G2WRTW Four lane Smart motorway, M1 close to Junction 31 - Alamy Stock Photo
G2WRTW Four lane Smart motorway, M1 close to Junction 31 - Alamy Stock Photo

Banning smart motorways would "kill drivers" by forcing them onto unsafe roads, a government minister has said.

Baroness Vere, the roads minister, told MPs that the stretches of motorways that used the hard shoulder as an extra lane were safer than conventional roads and motorways as they eased congestion.

She also defended the Government’s decision to keep the system in place despite recent warnings from coroners over the deaths of drivers left stranded on smart motorways, saying a number of safety improvements have been made to them.

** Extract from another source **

Calculated properties

LDA predicts that Al substituting for Ge in Y2Ge2Te5 [P-3m1] (1 in 8) (remark: doubtful: it includes the strain energy of another functional's geometry) has a substitutional energy of -0.17 eV.
PBE+D3(BJ) predicts that a nanosheet of monoclinic Hf3S4Se2 [C2/m] (thickness 1 layer) has a formation energy of -1.48 eV per atom.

Her comments come after Transport Secretary Grant Shapps announced recently that no new smart motorways will be created unless they have the technology in place to spot when a broken-down motorists is unable to reach the sporadic safety bays that replace the hard shoulder.

A number of smart motorways were previously launched by Highways England without the monitoring system in place and the Government has given the organisation until March 2023 to ensure all have coverage.

Highways England has previously insisted smart motorways are the “safest roads in the country”. However, figures show there were 15 deaths on them in 2019, up from 11 in 2018.

Appearing in front of the transport select committee, Baroness Vere said she was “astonished” and “disappointed” by the way Highways England had handled the rollout of smart motorways.

However, she said smart motorways were safer than conventional roads as they gave drivers more space.

Baroness Vere said: “One of the things that makes all drivers more safe is to provide more capacity on our safest roads and that is what all-lane running motorways do.

“If you increase capacity on those roads they are our safest roads in terms of fatalities, as you take traffic off less safe roads.”

Ministers are facing pressure from the families of drivers who have been killed on smart motorways to scrap the initiative all together and reinstate hard shoulders.

However, Baroness Vere said she rejected such calls, as doing so would cost more drivers’ lives.

She said: “To those people who would say ‘I would just ban smart motorways and put back the hard shoulder’, I would say where are you going to push that traffic?

“Which less-safe road would you push that traffic to, and how many people is it okay to kill in order to do that?